The city council's land use committee just voted to raise maximum building heights on three blocks adjacent to Roosevelt High School to 65 feet, rejecting an amendment by council member Nick Licata to limit heights on the so-called "high school blocks" to 40 feet.
The committee's vote to upzone the blocks, part of a larger vote to change the zoning around the planned Roosevelt light rail station, came after a lengthy round of testimony from supporters and opponents of the upzone.
Andrew Miller, a Roosevelt resident, said allowing six stories (instead of four) across from the recently renovated Roosevelt High School would tear "the heart and soul" out of the neighborhood, which he argued would be "like a body without a heart---you can't live that way. .... You told us we were being emotional. How would you defend your own heart and soul?"
On the other side, Planning Commission member Josh Brower argued that putting housing for families (three bedrooms or more) across from the high school would breathe new life into the neighborhood. "It will be a wonderful day when parents can walk to the train station and take the train to theri jobs... and kids can walk to the high school," Brower said.
And Roosevelt Neighborhood Council leader Jim O'Halloran, a longtime opponent of the upzone, said he'd come to accept that the council planned to adopt the 65-foot proposal, and noted that his group has met with the Roosevelt Development Group, which plans to develop the now-dilapidated properties into six-story apartment buildings, with positive results. "I wish I was feeling warm and fuzzy today," O'Halloran said. "That's not the case. But neither do I feel cheated by the council or the process."
This morning's debate was brisk and lively, thanks in part to the fact that council member Bagshaw had to leave just before noon. Arguing against Licata's amendment, council member Tom Rasmussen raised the specter of a "7-11 or a Subway or a pawn shop" being built across the street from the high school, a fear Licata quickly dismissed. "I don't think they would put in a 7-11 or a pawn shop," Licata said. "I have that much faith in design review." However, Clark noted that the design review process can't bar specific businesses from opening on a site, making Licata's objection irrelevant.
Council member Bruce Harrell, who initially appeared to be leaning toward the 65-foot proposal, said he decided to oppoes it after looking around the city and finding "lots of pretty cool stuff" (buildings) under 40 feet "I think what sort of is skewing our decision a little bit is just this fear that we're going to get crap," Harrell said.

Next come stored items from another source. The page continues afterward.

| 3.45 | 0.20 | 1.50 | 1.23 | 0.29 | 0 | 0 | 20.70 | 0 | 0.27 | 0 |
| 3.55 | 0.40 | 0.18 | 0.13 | 1.05 | 0 | 0 | 11.71 | 0 | 10.05 | 0 |
| 3.65 | 0.22 | 0.92 | 0.01 | 1.88 | 0 | 0 | 0.25 | 0 | 18.27 | 0 |
| 3.75 | 0.77 | 2.38 | 0.21 | 0.47 | 0 | 0 | 0 | 0 | 2.51 | 0 |
| 3.85 | 1.03 | 1.27 | 1.51 | 0.23 | 0 | 0 | 0 | 0 | 0.02 | 0 |
| 3.95 | 1.11 | 0.16 | 2.11 | 0.80 | 0 | 0 | 0 | 0 | 0 | 0 |
| 4.05 | 0.82 | 0.10 | 0.67 | 0.88 | 0 | 0 | 0 | 0 | 0 | 0 |
| 4.15 | 0.05 | 2.18 | 1.45 | 1.92 | 0 | 0 | 0 | 0 | 0 | 0 |
| 4.25 | 0 | 4.35 | 3.74 | 2.44 | 0 | 0 | 0 | 0 | 0 | 0 |
| 4.35 | 0.10 | 0.96 | 2.03 | 2.71 | 0.37 | 0 | 0 | 0.05 | 0 | 0.18 |
| 4.45 | 0.76 | 0.02 | 0.21 | 1.88 | 3.54 | 0.02 | 0 | 2.60 | 0 | 1.57 |
| 4.55 | 2.40 | 0.16 | 0.01 | 0.39 | 9.32 | 0.69 | 0 | 17.26 | 0 | 3.01 |
| 4.65 | 3.33 | 1.76 | 0.01 | 0.12 | 17.44 | 5.32 | 0 | 27.52 | 0 | 6.28 |
| 4.75 | 2.47 | 1.13 | 0.39 | 0.59 | 3.00 | 3.19 | 0 | 9.10 | 0 | 0.79 |
| 4.85 | 1.12 | 0.05 | 1.79 | 0.28 | 0.03 | 0.13 | 0 | 0.66 | 0 | 0.49 |
| 4.95 | 0.27 | 0 | 0.67 | 0.02 | 0 | 0 | 0 | 0 | 0 | 0.42 |
| 5.05 | 0.35 | 0 | 0.02 | 0.32 | 0 | 0 | 0 | 0 | 0 | 0.09 |
| 5.15 | 1.15 | 0.01 | 0 | 1.33 | 0 | 0 | 0 | 0 | 0 | 2.23 |
| 5.25 | 2.23 | 0.63 | 0 | 0.96 | 0 | 0 | 0 | 0 | 0 | 3.15 |
| 5.35 | 1.29 | 2.83 | 0.27 | 0.83 | 0 | 0 | 0 | 0 | 0 | 2.68 |
| 5.45 | 0.75 | 1.57 | 2.08 | 0.94 | 0 | 0 | 0 | 0 | 0 | 0.58 |
| 5.55 | 0.92 | 2.48 | 2.54 | 0.67 | 0 | 0 | 0 | 0 | 0 | 1.38 |
| 5.65 | 0.44 | 2.20 | 2.36 | 1.46 | 0 | 0 | 0.42 | 0 | 0.02 | 0.68 |
| 5.75 | 0.21 | 0.44 | 1.52 | 1.72 | 0 | 0 | 6.16 | 0 | 1.18 | 0.01 |
| 5.85 | 0.59 | 0.02 | 1.18 | 1.30 | 0 | 0 | 5.32 | 0 | 6.20 | 0 |
| 5.95 | 0.83 | 0.12 | 0.70 | 0.70 | 0 | 0 | 0.28 | 0 | 4.10 | 0 |

At 825 K:

| r (Å) | O–O | O–Si | O–Ti | O–Re | Si–Si | Si–Ti | Si–Re | Ti–Ti | Ti–Re | Re–Re |
| --- | --- | --- | --- | --- | --- | --- | --- | --- | --- | --- |
| 1.55 | 0 | 0.09 | 0 | 0 | 0 | 0 | 0 | 0 | 0 | 0 |
| 1.65 | 0 | 3.67 | 0 | 0 | 0 | 0 | 0 | 0 | 0 | 0 |
| 1.75 | 0 | 11.55 | 0.78 | 0 | 0 | 0 | 0 | 0 | 0 | 0 |
| 1.85 | 0 | 5.73 | 5.53 | 0.66 | 0 | 0 | 0 | 0 | 0 | 0 |
| 1.95 | 0 | 0.89 | 7.82 | 7.25 | 0 | 0 | 0 | 0 | 0 | 0 |
| 2.05 | 0 | 0.04 | 3.41 | 7.62 | 0 | 0 | 0 | 0 | 0 | 0 |
| 2.15 | 0 | 0 | 0.67 | 1.41 | 0 | 0 | 0 | 0 | 0 | 0 |
| 2.25 | 0.07 | 0 | 0.05 | 0.07 | 0 | 0 | 0 | 0 | 0 | 0 |
| 2.35 | 0.67 | 0 | 0 | 0 | 0 | 0 | 0 | 0 | 0 | 0 |
| 2.45 | 2.07 | 0 | 0 | 0 | 0 | 0 | 0 | 0 | 0 | 0.04 |
| 2.55 | 2.73 | 0 | 0 | 0 | 0 | 0 | 0 | 0 | 0 | 1.69 |
| 2.65 | 2.95 | 0 | 0 | 0 | 0 | 0 | 0 | 0 | 0 | 7.05 |
| 2.75 | 3.69 | 0 | 0 | 0 | 0 | 0 | 0 | 0 | 0 | 4.80 |
| 2.85 | 3.20 | 0 | 0 | 0 | 0 | 0 | 0 | 0 | 0 | 0.73 |
| 2.95 | 2.04 | 0 | 0.03 | 0.02 | 0 | 0 | 0 | 0 | 0 | 0.02 |
| 3.05 | 0.95 | 0.04 | 0.13 | 0.19 | 0 | 0 | 0 | 0 | 0 | 0 |
| 3.15 | 0.19 | 0.39 | 0.67 | 1.07 | 0 | 0 | 0 | 0 | 0 | 0 |
| 3.25 | 0.02 | 1.28 | 1.44 | 2.23 | 0 | 0 | 0.21 | 0 | 0 | 0 |
| 3.35 | 0.03 | 2.08 | 1.78 | 1.98 | 0 | 0 | 3.69 | 0 | 0.10 | 0 |
| 3.45 | 0.21 | 1.60 | 1.38 | 1.06 | 0 | 0 | 14.48 | 0 | 1.93 | 0 |
| 3.55 | 0.39 | 0.94 | 0.61 | 1.06 | 0 | 0 | 12.42 | 0 | 9.54 | 0 |
| 3.65 | 0.41 | 1.16 | 0.25 | 1.25 | 0 | 0 | 2.80 | 0 | 12.78 | 0 |
| 3.75 | 0.59 | 1.55 | 0.57 | 0.84 | 0 | 0 | 0.18 | 0 | 5.94 | 0 |
| 3.85 | 0.82 | 1.20 | 1.14 | 0.51 | 0 | 0 | 0 | 0 | 0.92 | 0 |
| 3.95 | 1.04 | 0.56 | 1.44 | 0.64 | 0 | 0 | 0 | 0 | 0.03 | 0 |
| 4.05 | 0.80 | 0.70 | 1.32 | 1.02 | 0 | 0 | 0 | 0 | 0 | 0 |
| 4.15 | 0.28 | 1.91 | 1.81 | 1.63 | 0 | 0 | 0 | 0.05 | 0 | 0 |
| 4.25 | 0.10 | 2.84 | 2.46 | 2.29 | 0.09 | 0 | 0 | 0.05 | 0 | 0.06 |
| 4.35 | 0.28 | 1.74 | 2.02 | 2.51 | 0.96 | 0.01 | 0 | 0.67 | 0 | 0.39 |
| 4.45 | 0.97 | 0.51 | 0.84 | 1.87 | 4.04 | 0.24 | 0 | 5.12 | 0 | 1.26 |
| 4.55 | 2.01 | 0.44 | 0.19 | 0.82 | 8.82 | 1.55 | 0 | 14.50 | 0 | 3.15 |
| 4.65 | 2.69 | 1.20 | 0.11 | 0.32 | 11.87 | 3.53 | 0 | 18.38 | 0 | 4.59 |
| 4.75 | 2.34 | 1.12 | 0.58 | 0.39 | 6.52 | 2.98 | 0 | 13.61 | 0 | 2.27 |
| 4.85 | 1.42 | 0.33 | 1.13 | 0.30 | 1.33 | 1.00 | 0 | 4.42 | 0 | 0.60 |
| 4.95 | 0.69 | 0.03 | 0.83 | 0.15 | 0.16 | 0.07 | 0 | 0.49 | 0 | 0.37 |
| 5.05 | 0.62 | 0.01 | 0.24 | 0.42 | 0 | 0.01 | 0 | 0.04 | 0 | 0.53 |
| 5.15 | 1.10 | 0.15 | 0.04 | 1.02 | 0 | 0 | 0 | 0 | 0 | 1.74 |
| 5.25 | 1.58 | 0.87 | 0.09 | 1.01 | 0 | 0 | 0 | 0 | 0 | 2.79 |
| 5.35 | 1.43 | 1.92 | 0.62 | 0.85 | 0 | 0 | 0 | 0 | 0 | 2.46 |
| 5.45 | 1.00 | 2.00 | 1.55 | 0.85 | 0 | 0 | 0 | 0 | 0 | 1.43 |
| 5.55 | 0.76 | 2.11 | 2.30 | 0.90 | 0 | 0 | 0.11 | 0 | 0.03 | 1.03 |
| 5.65 | 0.54 | 1.95 | 2.14 | 1.24 | 0 | 0 | 1.14 | 0 | 0.26 | 0.72 |
| 5.75 | 0.41 | 0.95 | 1.69 | 1.55 | 0 | 0 | 4.16 | 0 | 1.74 | 0.21 |
| 5.85 | 0.56 | 0.27 | 1.25 | 1.35 | 0 | 0 | 4.75 | 0 | 3.97 | 0.02 |
| 5.95 | 0.76 | 0.28 | 0.77 | 0.77 | 0 | 0 | 1.80 | 0 | 4.10 | 0 |

At 1350 K:

| r (Å) | O–O | O–Si | O–Ti | O–Re | Si–Si | Si–Ti | Si–Re | Ti–Ti | Ti–Re | Re–Re |
| --- | --- | --- | --- | --- | --- | --- | --- | --- | --- | --- |
| 1.55 | 0 | 0.33 | 0 | 0 | 0 | 0 | 0 | 0 | 0 | 0 |
| 1.65 | 0 | 4.44 | 0.09 | 0 | 0 | 0 | 0 | 0 | 0 | 0 |
| 1.75 | 0 | 9.13 | 1.30 | 0.04 | 0 | 0 | 0 | 0 | 0 | 0 |
| 1.85 | 0 | 5.90 | 5.19 | 1.36 | 0 | 0 | 0 | 0 | 0 | 0 |
| 1.95 | 0 | 1.77 | 6.30 | 6.29 | 0 | 0 | 0 | 0 | 0 | 0 |
| 2.05 | 0 | 0.35 | 3.83 | 6.65 | 0 | 0 | 0 | 0 | 0 | 0 |
| 2.15 | 0.01 | 0.05 | 1.28 | 2.37 | 0 | 0 | 0 | 0 | 0 | 0 |
| 2.25 | 0.19 | 0.01 | 0.24 | 0.35 | 0 | 0 | 0 | 0 | 0 | 0 |
| 2.35 | 0.84 | 0 | 0.06 | 0.03 | 0 | 0 | 0 | 0 | 0 | 0 |
| 2.45 | 1.79 | 0 | 0 | 0 | 0 | 0 | 0 | 0 | 0 | 0.21 |
| 2.55 | 2.67 | 0 | 0 | 0 | 0 | 0 | 0 | 0 | 0 | 2.13 |
| 2.65 | 3.06 | 0 | 0 | 0 | 0 | 0 | 0 | 0 | 0 | 5.47 |
| 2.75 | 3.28 | 0 | 0.01 | 0 | 0 | 0 | 0 | 0 | 0 | 4.70 |
| 2.85 | 2.93 | 0 | 0.02 | 0 | 0 | 0 | 0 | 0 | 0 | 1.60 |
| 2.95 | 2.13 | 0.02 | 0.11 | 0.07 | 0 | 0 | 0 | 0 | 0 | 0.21 |
| 3.05 | 1.20 | 0.15 | 0.30 | 0.35 | 0 | 0 | 0 | 0 | 0 | 0.04 |
| 3.15 | 0.43 | 0.46 | 0.75 | 1.04 | 0 | 0 | 0.04 | 0 | 0 | 0.01 |
| 3.25 | 0.11 | 1.15 | 1.24 | 1.73 | 0 | 0 | 0.63 | 0 | 0.04 | 0 |
| 3.35 | 0.07 | 1.68 | 1.37 | 1.85 | 0 | 0 | 4.37 | 0 | 0.45 | 0 |
| 3.45 | 0.21 | 1.63 | 1.21 | 1.41 | 0 | 0 | 11.42 | 0 | 2.98 | 0 |
| 3.55 | 0.36 | 1.28 | 0.84 | 1.13 | 0 | 0 | 11.50 | 0 | 8.10 | 0 |
| 3.65 | 0.44 | 1.22 | 0.56 | 1.09 | 0 | 0 | 4.80 | 0 | 10.35 | 0 |
| 3.75 | 0.56 | 1.26 | 0.78 | 0.89 | 0 | 0 | 1.02 | 0 | 6.68 | 0 |
| 3.85 | 0.75 | 1.13 | 0.99 | 0.68 | 0 | 0 | 0.11 | 0 | 2.28 | 0 |
| 3.95 | 0.92 | 0.83 | 1.24 | 0.68 | 0 | 0 | 0.02 | 0 | 0.46 | 0 |
| 4.05 | 0.77 | 0.92 | 1.45 | 0.98 | 0 | 0 | 0 | 0 | 0.08 | 0 |
| 4.15 | 0.44 | 1.71 | 1.80 | 1.49 | 0.04 | 0 | 0 | 0.05 | 0 | 0.01 |
| 4.25 | 0.24 | 2.19 | 2.00 | 2.06 | 0.22 | 0 | 0 | 0.41 | 0 | 0.13 |
| 4.35 | 0.42 | 1.79 | 1.73 | 2.33 | 1.45 | 0.10 | 0 | 2.00 | 0 | 0.45 |
| 4.45 | 0.95 | 1.01 | 1.12 | 1.89 | 3.64 | 0.83 | 0 | 6.12 | 0 | 1.24 |
| 4.55 | 1.74 | 0.69 | 0.56 | 1.12 | 7.44 | 1.78 | 0 | 11.72 | 0 | 2.59 |
| 4.65 | 2.27 | 0.98 | 0.34 | 0.55 | 9.30 | 2.58 | 0 | 13.11 | 0 | 3.81 |
| 4.75 | 2.18 | 0.98 | 0.56 | 0.36 | 7.69 | 2.31 | 0 | 12.86 | 0 | 2.79 |
| 4.85 | 1.62 | 0.49 | 0.88 | 0.30 | 3.15 | 1.37 | 0 | 7.51 | 0 | 1.20 |
| 4.95 | 1.02 | 0.16 | 0.77 | 0.25 | 0.83 | 0.41 | 0 | 3.07 | 0 | 0.51 |
| 5.05 | 0.83 | 0.06 | 0.39 | 0.45 | 0.10 | 0.11 | 0 | 0.51 | 0 | 0.72 |
| 5.15 | 1.05 | 0.26 | 0.15 | 0.83 | 0 | 0.01 | 0 | 0.07 | 0 | 1.50 |
| 5.25 | 1.33 | 0.81 | 0.23 | 0.97 | 0 | 0 | 0 | 0.03 | 0 | 2.31 |
| 5.35 | 1.34 | 1.55 | 0.67 | 0.89 | 0 | 0 | 0.01 | 0 | 0 | 2.35 |
| 5.45 | 1.10 | 1.91 | 1.34 | 0.85 | 0 | 0 | 0.02 | 0 | 0.01 | 1.76 |
| 5.55 | 0.84 | 1.94 | 1.91 | 0.92 | 0 | 0 | 0.22 | 0 | 0.08 | 1.16 |
| 5.65 | 0.61 | 1.81 | 1.98 | 1.15 | 0 | 0 | 1.17 | 0 | 0.51 | 0.76 |
| 5.75 | 0.50 | 1.25 | 1.71 | 1.40 | 0 | 0 | 3.20 | 0 | 1.62 | 0.33 |
| 5.85 | 0.55 | 0.59 | 1.40 | 1.32 | 0 | 0 | 4.01 | 0 | 3.13 | 0.08 |
| 5.95 | 0.70 | 0.42 | 0.93 | 0.92 | 0 | 0 | 2.58 | 0 | 3.25 | 0.01 |

At 1900 K:

| r (Å) | O–O | O–Si | O–Ti | O–Re | Si–Si | Si–Ti | Si–Re | Ti–Ti | Ti–Re | Re–Re |
| --- | --- | --- | --- | --- | --- | --- | --- | --- | --- | --- |
| 1.45 | 0 | 0.02 | 0 | 0 | 0 | 0 | 0 | 0 | 0 | 0 |
| 1.55 | 0 | 0.68 | 0 | 0 | 0 | 0 | 0 | 0 | 0 | 0 |
| 1.65 | 0 | 4.72 | 0.22 | 0.01 | 0 | 0 | 0 | 0 | 0 | 0 |
| 1.75 | 0 | 7.53 | 1.80 | 0.12 | 0 | 0 | 0 | 0 | 0 | 0 |
| 1.85 | 0 | 5.46 | 4.67 | 1.81 | 0 | 0 | 0 | 0 | 0 | 0 |
| 1.95 | 0 | 2.48 | 5.26 | 5.74 | 0 | 0 | 0 | 0 | 0 | 0 |
| 2.05 | 0 | 0.80 | 3.70 | 5.83 | 0 | 0 | 0 | 0 | 0 | 0 |
| 2.15 | 0.05 | 0.21 | 1.76 | 2.73 | 0 | 0 | 0 | 0 | 0 | 0 |
| 2.25 | 0.27 | 0.04 | 0.68 | 0.77 | 0 | 0 | 0 | 0 | 0 | 0 |
| 2.35 | 0.89 | 0.02 | 0.15 | 0.15 | 0 | 0 | 0 | 0 | 0 | 0.02 |
| 2.45 | 1.75 | 0.01 | 0.05 | 0.02 | 0 | 0 | 0 | 0 | 0 | 0.47 |
| 2.55 | 2.50 | 0 | 0.02 | 0 | 0 | 0 | 0 | 0 | 0 | 2.16 |
| 2.65 | 2.96 | 0 | 0 | 0 | 0 | 0 | 0 | 0 | 0 | 4.61 |
| 2.75 | 3.05 | 0 | 0.03 | 0 | 0 | 0 | 0 | 0 | 0 | 4.23 |
| 2.85 | 2.80 | 0.01 | 0.07 | 0.02 | 0 | 0 | 0 | 0 | 0 | 1.91 |
| 2.95 | 2.15 | 0.05 | 0.16 | 0.13 | 0 | 0 | 0 | 0 | 0 | 0.74 |
| 3.05 | 1.37 | 0.20 | 0.39 | 0.43 | 0 | 0 | 0.02 | 0 | 0 | 0.18 |
| 3.15 | 0.63 | 0.59 | 0.71 | 0.94 | 0 | 0 | 0.18 | 0 | 0 | 0.06 |
| 3.25 | 0.24 | 1.02 | 1.01 | 1.52 | 0 | 0 | 1.25 | 0 | 0.17 | 0.01 |
| 3.35 | 0.14 | 1.39 | 1.24 | 1.69 | 0 | 0 | 4.58 | 0 | 1.15 | 0 |
| 3.45 | 0.23 | 1.58 | 1.13 | 1.46 | 0 | 0 | 9.40 | 0 | 3.16 | 0 |
| 3.55 | 0.33 | 1.41 | 0.89 | 1.25 | 0 | 0 | 9.88 | 0 | 7.09 | 0 |
| 3.65 | 0.45 | 1.32 | 0.84 | 1.11 | 0 | 0 | 5.91 | 0 | 8.37 | 0 |
| 3.75 | 0.56 | 1.20 | 0.85 | 0.95 | 0 | 0 | 2.22 | 0 | 6.57 | 0 |
| 3.85 | 0.68 | 1.08 | 1.03 | 0.76 | 0 | 0 | 0.52 | 0 | 3.57 | 0 |
| 3.95 | 0.79 | 0.92 | 1.25 | 0.74 | 0.01 | 0.02 | 0.10 | 0 | 1.18 | 0 |
| 4.05 | 0.75 | 1.05 | 1.37 | 0.95 | 0.04 | 0 | 0.02 | 0.06 | 0.29 | 0.01 |
| 4.15 | 0.54 | 1.47 | 1.66 | 1.38 | 0.16 | 0 | 0 | 0.27 | 0.06 | 0.05 |
| 4.25 | 0.41 | 1.83 | 1.69 | 1.83 | 0.49 | 0.06 | 0 | 1.14 | 0 | 0.20 |
| 4.35 | 0.52 | 1.76 | 1.51 | 2.12 | 1.70 | 0.25 | 0 | 2.48 | 0 | 0.50 |
| 4.45 | 0.95 | 1.25 | 1.26 | 1.89 | 3.67 | 0.86 | 0 | 5.06 | 0 | 1.16 |
| 4.55 | 1.51 | 0.97 | 0.81 | 1.33 | 5.88 | 1.62 | 0 | 9.33 | 0 | 2.28 |
| 4.65 | 1.95 | 0.90 | 0.60 | 0.78 | 7.58 | 1.99 | 0 | 11.39 | 0 | 3.05 |
| 4.75 | 2.00 | 0.89 | 0.65 | 0.45 | 7.17 | 2.30 | 0 | 11.16 | 0 | 2.85 |
| 4.85 | 1.69 | 0.60 | 0.76 | 0.31 | 4.61 | 1.58 | 0 | 8.71 | 0 | 1.73 |
| 4.95 | 1.28 | 0.27 | 0.65 | 0.31 | 1.86 | 0.56 | 0 | 5.15 | 0 | 0.90 |
| 5.05 | 1.03 | 0.17 | 0.48 | 0.48 | 0.60 | 0.30 | 0 | 1.99 | 0 | 0.86 |
| 5.15 | 1.08 | 0.33 | 0.29 | 0.72 | 0.19 | 0.05 | 0 | 0.53 | 0 | 1.39 |
| 5.25 | 1.21 | 0.81 | 0.36 | 0.89 | 0.02 | 0 | 0 | 0.20 | 0 | 1.95 |
| 5.35 | 1.24 | 1.29 | 0.68 | 0.90 | 0 | 0 | 0.01 | 0.07 | 0 | 2.15 |
| 5.45 | 1.10 | 1.69 | 1.29 | 0.88 | 0 | 0 | 0.08 | 0 | 0.04 | 1.87 |
| 5.55 | 0.91 | 1.82 | 1.55 | 0.92 | 0 | 0 | 0.33 | 0 | 0.18 | 1.35 |
| 5.65 | 0.67 | 1.67 | 1.71 | 1.07 | 0 | 0 | 1.15 | 0 | 0.60 | 0.85 |
| 5.75 | 0.59 | 1.36 | 1.68 | 1.26 | 0 | 0 | 2.51 | 0 | 1.58 | 0.46 |
| 5.85 | 0.57 | 0.90 | 1.45 | 1.28 | 0 | 0 | 3.12 | 0 | 2.45 | 0.17 |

With regard to design, council member Tom Rasmussen pointed out that Licata's proposal actually did not include any required setbacks or design standards to protect the neighborhood from a badly designed development---unlike the 65-foot proposal. Although Roosevelt Development Group has promised to build a project in keeping with the neighborhood, "we could end up with a new developer who won't be as sensitive and will not negotiate with the community," Rasmussen said.
Ultimately, the vote to raise heights was five in favor, with three abstaining (Jean Godden, who initially voted for the measure, apparently believed the committee was voting on Licata's amendment until Clark corrected her) and one---Richard Conlin---absent.
Under the Growth Management Act, the full council can't vote on the legislation again until January 17.